[Propertalk] Proper 6 b 2018 - part 1

Robert P Morrison robertpmorrison at charter.net
Fri Jun 15 15:51:33 EDT 2018


Here we go - I finished the first draft on Tuesday but, with some
advice, I reworked it and caught some mistakes. I'm sure there may be
others - feel free to point them out!
Happy happy!
Bob

	THE EPISCOPAL CHURCH OF ST. ALBAN, ALBANY  THE FOURTH SUNDAY AFTER
PENTECOST

	1 SAMUEL 15:34 – 16-13    PROPER 6 b 

	2 CORINTHIANS 5:6-17   17th JUNE, 2018 

	MARK 4:26-34    PSALM 20 

	 What I’m going to offer for our reflection this morning concerns a
difficult subject: suicide. It might be considered dark, sad, or with
more than a tinge of regret and feelings of helplessness. If nothing
else, though, from cover to cover, the Bible invites us to wrestle
with what is difficult as well as with what is joyful, to engage with
sadness and frustration as well as with pleasure, because the Bible
deals with realities that our lives are filled with all sorts of
situations. All sermons are supposed to challenge, to disturb, to
bring us to wrestle with where we find our lives with God and with one
another. 

	 I say this, not to give the sermon an “R” rating, or what we
used in Britain as an “X” rating – neither of which imply in
this case something sexual, or necessarily gratuitously violent, but
to indicate that there is something in a film which adults are invited
to confront. It’s this latter to which I make this preface today. 

	 Perhaps what adds to this is, again, like other sermons, that we may
feel that we’re without a definitive answer, not because God isn’t
there or listening to and engaged with us, but possibly because we
ourselves are still struggling with the questions and so coming up
with answers is made more complicated. 

	 In the last two weeks, two fairly high profile celebrities committed
suicide. This is sad – on all sorts of levels – and should make us
aware of everything that’s going on in our own lives, but especially
in the lives of those around us. One response has been for people to
say, “If only she, if only he, had reached out, I’d have tried to
have helped.” 

	 The reality is, in the vast majority of cases, people who have
crises in their lives simply become incapable of reaching out. It’s
the last thing on their minds. Whether it’s because of mental or
physical illness, or a personality that may not have been very
outgoing to start with; whether the person was introverted by nature,
many times the person wouldn’t make much of an effort or a fuss even
in the best of times, and when things are dark and there’s such a
feeling of hopelessness, then some people simply won’t talk about
it. They may even put on a front that seems perfectly normal. 

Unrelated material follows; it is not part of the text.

The (100) face of GeSi3TaTi in C2, No. 5 (film thickness 6.4 Å) was studied in PET-OMAD-S (machine-learned potential), where its E_surf equals 2.06 J m-2. BeF6Zn2 in C222, No. 21 was studied in SevenNet-l3i5+D3(BJ) (machine-learned potential), where its formation energy from the elements equals -2.53 eV/atom. A neutral vacancy on the platinum sublattice (VPt) (site 1 of 3) in Pt3Si4Ti in Pm, No. 6 (32-atom host supercell) was studied in r2SCAN, where its average outward displacement of the defect's nearest neighbors equals -0.085 Å and its maximum displacement of a host atom from its unrelaxed position equals 0.252 Å. Within r2SCAN, a film, in (001) orientation, of Ni2Pt (~12 Å slab cut parallel to {110} of the cubic parent structure, with Cu occupying the outermost Ni sites) is found to have a work function Φ of 4.43 eV. Al substituting for Sn in CdZnSnGeO6 in R3 (1 in 4) was studied in PBE+D3(BJ) (remark: doubtful), where its net μ_spin per cell equals 0.000 Bohr magnetons and its highest spin magnetic moment among all atomic sites equals 0.000 Bohr magnetons. Within LDA, a silicon-on-phosphorus substitution (SiP) (site 2 of 2) in Lu4P2S3 in P-6m2, No. 187 (site fraction 1/6) (remark: doubtful: it includes the strain energy of another functional's geometry) is found to have a ΔE_sub of 1.64 eV. Within MS2, In substituting for Si in TiVSiGe in Pmm2 (25% In) is found to have a density of electronic states g(E) within roughly 0.4 eV on either side of the Fermi level of 0.701 states/eV per atom. Within WC, the (100) face of CoFe in Cmmm, No. 65 (film thickness 4.2 Å) is found to have a magnetic moment of 2.30 Bohr magnetons per atom. In2SeS in Cm was studied in PBE+D3(BJ), where its mean atomic volume equals 27.8 Å³/atom. Within vdW-DF2, AlN in Fm-3m is found to have an isotropic shear modulus μ (Hill approximation) of 179.5 GPa, an aggregate Young's modulus Y (VRH) of 418.9 GPa, an elastic stiffness coefficient c11 of 325.8 GPa, an elastic stiffness coefficient c12 of 151.4 GPa, an elastic stiffness coefficient c44 of 289.9 GPa and a ν_VRH of 0.167. When AlN (P63mc) is measured, the shear modulus is 130 GPa, the Young's modulus is 320 GPa (295 K, ultrasonic pulse-echo overlap) and the Poisson's ratio is 0.24 (ceramic, 298 K, hot-pressed). The (11-20) surface of GaAl2PAs2 in P3m1 (7.9 Å film) was studied in PBEsol, where its calculated electronic band gap equals 1.06 eV. A neutral vacancy on the boron sublattice (VB) (next to 2 B, 3 Fe and 4 Ni) in B2FeNi in Pmn2_1, No. 31 (32-atom host supercell) was studied in PBE, where its density of electronic states g(E) within roughly 0.4 eV on either side of the Fermi level equals 0.532 states/eV per atom, its spin polarization near the Fermi level equals -24.76 %, its net μ_spin per cell equals 2.898 Bohr magnetons and its highest spin magnetic moment among all atomic sites equals 1.140 Bohr magnetons. Within PBEsol, an aluminum-on-silicon substitution (AlSi) in ordered Ge2.5Si0.5C in R3m, No. 160 (site fraction 1/4) is found to have a lattice constant a of 3.563 Å, a unit-cell edge length c of 36.53 Å, an average nearest-neighbor distance at the 4-coordinate dopant site of 2.356 Å and a lattice volume change on a per-atom basis of 0.015 %. Within SCC-DFTB (tight binding), the (110) face of silver in Fm-3m, No. 225 (film thickness 7.2 Å) is found to have a calculated electronic band gap of 0.00 eV. Experiment gives bulk Ag (Fm-3m) a band gap of 0 eV (a metal, no gap). An isolated sheet of lead(II) iodide was studied in LDA, where its conduction band minimum below the vacuum level equals 3.80 eV. Within PBE, Ag9AuBiIn in Amm2, No. 38 is found to have a density of electronic states g(E) within roughly 0.4 eV on either side of the Fermi level of 0.289 states/eV per atom. Within r2SCAN+D3(BJ), CdGaInS4 in Ama2, No. 40 is found to have a hole effective mass (harmonic mean over directions) of 0.720 m_e. InMo in Pm-3m was studied in LDA (remark: doubtful: it includes the strain energy of another functional's geometry), where its ΔH_mix from the Im-3m end members Mo and In equals 509.7 meV atom⁻¹. K3NaO8SeTe in P3m1, No. 156 was studied in MACE-MPA-0 (machine-learned potential), where its mean atomic volume equals 17.8 Å³/atom. Within r2SCAN, a sheet of Fe3NiS4 (remark: doubtful) is found to have a calculated electronic band gap of 0.00 eV. The (100) face of α-tungsten(VI) oxide in P4/ncc, No. 130 (film thickness 13.1 Å) was studied in r2SCAN+rVV10, where its conduction band minimum below the vacuum level equals 7.54 eV. Experimentally, WO3 (P21/c) has an electron affinity of 6.4 eV. Within RPBE, the (010) face of CN2Ta3 in Amm2, No. 38 (film thickness 18.4 Å) (remark: doubtful: it includes the strain energy of another functional's geometry) is found to have an E_surf of 2.95 J m-2. TiVGeSi3 in C2 was studied in AM05, where its density of electronic states g(E) within roughly 0.2 eV on either side of the Fermi level equals 0.338 states/eV per atom. ordered AlP0.5As0.5 in R3m, No. 160 was studied in MACE-MPA-0 (machine-learned potential), where its elastic stiffness coefficient c44 equals 34.74 GPa. Within SevenNet-l3i5+D3(BJ) (machine-learned potential), a neutral Cd vacancy (site 4 of 4) in Cd2ZnSe2Te in Cm (36-atom cell, from the pure elements) is found to have an E_form of 1.82 eV. The (110) face of ordered Ge0.5Si0.5O2 in C222_1, No. 20 (film thickness 15.0 Å) was studied in WC (remark: doubtful: it includes the strain energy of another functional's geometry), where its E_surf equals 1.00 J m-2. An isolated sheet of Ga6SSe2Te3 was studied in PBEsol (remark: doubtful), where its VBM depth below vacuum equals 5.57 eV. Within PBEsol, the (010) face of N3NbTiZr in Imm2, No. 44 (film thickness 8.8 Å) is found to have a work function Φ of 2.71 eV. Within r2SCAN+rVV10, Ge4Pd3Pt in Pm, No. 6 (remark: doubtful: it includes the strain energy of another functional's geometry) is found to have a ΔE_mix vs. Pnma PtGe and Pnma PdGe of -8.675 meV atom⁻¹. Within PET-OMAD-S (machine-learned potential), C2GaV in P6_3mc, No. 186 is found to have a frequency of the lowest Γ-point optical mode (negative values denote imaginary frequencies) of 83.81 cm⁻¹. Within SevenNet-l3i5 (machine-learned potential), a neutral O vacancy (next to 2 Si) in TiSi2O6 in C222 (36-atom cell, from the pure elements) is found to have an E_form of 5.72 eV. Within PBE, the (010) surface of CaTi2O5 in Pmmn (11.8 Å film) is found to have a VBM depth below vacuum of 6.69 eV.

r²SCAN predicts that BeS<sub>3</sub>Zn<sub>2</sub> in R3m has a mass density of 3.659 g/cm^3, an average nearest-neighbor distance of 2.216 Å, a lattice constant a of 3.687 Å, a unit cell dimension c of 27.29 Å and a ⟨d<sub>NN</sub>⟩ (Be site, 4-fold coordination) of 2.189 Å. GGA-PBEsol predicts that Nb8MoW in P-1 has a mass density of 9.969 g/cm^3, an average nearest-neighbor distance of 2.774 Å, a lattice constant a of 5.385 Å, a b lattice parameter of 5.390 Å, a unit cell dimension c of 6.450 Å and a Mo–neighbour distance averaged over the 8 closest atoms of 2.774 Å. r²SCAN gives As<sub>4</sub>Ga<sub>5</sub>In<sub>2</sub>Sb<sub>3</sub> in R3m a mass density of 5.455 g/cm^3, an average nearest-neighbor distance of 2.544 Å, a lattice constant a of 4.238 Å, a unit cell dimension c of 72.99 Å and a ⟨d<sub>NN</sub>⟩ (In site, 4-fold coordination) of 2.690 Å. r²SCAN gives PtRu<sub>2</sub>Ti in P4/mmm a mass density of 12.95 g/cm^3, an average nearest-neighbor distance of 2.710 Å, a lattice constant a of 3.833 Å, a unit cell dimension c of 3.885 Å and a ⟨d<sub>NN</sub>⟩ (Ru site, 12-fold coordination) of 2.723 Å. r²SCAN predicts that LiInO2 in I-42d has a mass density of 4.971 g/cm^3, an average nearest-neighbor distance of 2.013 Å, a lattice constant a of 4.599 Å, a unit cell dimension c of 9.714 Å and a ⟨d<sub>NN</sub>⟩ (In site, 4-fold coordination) of 2.064 Å. r²SCAN gives La<sub>3</sub>OZr in Pm-3m a mass density of 6.591 g/cm^3, an average nearest-neighbor distance of 2.757 Å, a lattice constant a of 5.092 Å and a ⟨d<sub>NN</sub>⟩ (Zr site, 12-fold coordination) of 3.600 Å. r²SCAN gives CsKH2 in R3m a mass density of 2.687 g/cm^3, an average nearest-neighbor distance of 2.939 Å, a lattice constant a of 4.138 Å, a unit cell dimension c of 21.75 Å and a ⟨d<sub>NN</sub>⟩ (K site, 6-fold coordination) of 2.891 Å. r²SCAN predicts that CoMgMnNi in F-43m has a mass density of 6.479 g/cm^3, an average nearest-neighbor distance of 2.540 Å, a lattice constant a of 5.866 Å and a ⟨d<sub>NN</sub>⟩ (Mg site, 8-fold coordination) of 2.540 Å. GGA-PBEsol predicts that Au<sub>5</sub>Sn in P-1 has a mass density of 17.02 g/cm^3, an average nearest-neighbor distance of 2.901 Å and a Sn–neighbour distance averaged over the 12 closest atoms of 2.950 Å. When Au5Sn (ζ', hcp, R32) is measured, the density is 17.08 g/cm³. r²SCAN+D3(BJ) predicts that Hf<sub>2</sub>S<sub>4</sub>Se<sub>4</sub>TaW in C2/m has a mass density of 7.460 g/cm^3, an average nearest-neighbor distance of 2.508 Å, a lattice constant a of 12.19 Å, a b lattice parameter of 6.986 Å, a unit cell dimension c of 8.578 Å and a lattice angle β of the conventional cell of 134.7 degrees. r²SCAN+D3(BJ) gives ReS₃TaTe in P3m1 a mass density of 8.316 g/cm^3, an average nearest-neighbor distance of 2.476 Å, a lattice constant a of 3.316 Å, a unit cell dimension c of 12.39 Å and a ⟨d<sub>NN</sub>⟩ (Re site, 6-fold coordination) of 2.548 Å. r²SCAN gives MoPd in Pmma a mass density of 11.22 g/cm^3, an average nearest-neighbor distance of 2.719 Å, a lattice constant a of 4.454 Å, a b lattice parameter of 2.719 Å, a unit cell dimension c of 4.945 Å and a ⟨d<sub>NN</sub>⟩ (Pd site, 12-fold coordination) of 2.769 Å. r²SCAN predicts that AsAu<sub>2</sub>BBa in I4mm has a mass density of 8.608 g/cm^3, an average nearest-neighbor distance of 2.312 Å, a lattice constant a of 4.242 Å, a unit cell dimension c of 13.23 Å and a ⟨d<sub>NN</sub>⟩ (Au site, 2-fold coordination) of 2.217 Å. r²SCAN gives ceria (CeO<sub>2</sub>) in Fm-3m (ε<sub>biax</sub> = -3% in the (110) plane) a mass density of 7.319 g/cm^3, an average nearest-neighbor distance of 2.291 Å, a minimum first-shell coordination distance d<sub>min</sub> of O of 2.291 Å, a distance from O to its farthest first-shell neighbor of 2.377 Å and a lattice strain perpendicular to the (110) planes of 3.265 %. In the lab, unstrained CeO2 (fluorite, Fm-3m) shows a density of 7.216 g/cm³ (299 K, X-ray density). r²SCAN gives TiAl5 in C2/m a mass density of 3.165 g/cm^3, an average nearest-neighbor distance of 2.784 Å, a lattice constant a of 5.011 Å, a b lattice parameter of 8.478 Å, a unit cell dimension c of 4.843 Å and a lattice angle β of the conventional cell of 111.2 degrees. r²SCAN predicts that C₄NbTiW₂ in Pmm2 has a mass density of 11.00 g/cm^3, an average nearest-neighbor distance of 2.172 Å, a lattice constant a of 3.097 Å, a b lattice parameter of 4.369 Å, a unit cell dimension c of 6.206 Å and a ⟨d<sub>NN</sub>⟩ (W site, 6-fold coordination) of 2.185 Å.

	 Health – whether it be mental, emotional, spiritual, or physical
– can be tremendously fragile. There are many times when we simply
can’t imagine with what others are having to deal. What is more
dangerous to us and to society is that there are many times when we
simply don’t WANT to know what’s going on with others. We seem to
have lost the ability to be empathetic or sympathetic. We may feel
that we have enough on our own plates without having to be sorry about
anyone else. Or, quite frankly, our nature may, at times, simply be to
be too controlling so that others don’t want to make any sort of
indication about what’s going on in their lives, bad OR good. 

	 Crises like these go on all the time. 

	 What many have mentioned, though, in addition to the deaths of these
people, is that there is a “celebrity copycat” effect. When one
person, especially someone who’s in the news, on TV, in films, and
so on; when someone well-known takes his or her life, somehow this
provides the stimulus to others to take their own lives. 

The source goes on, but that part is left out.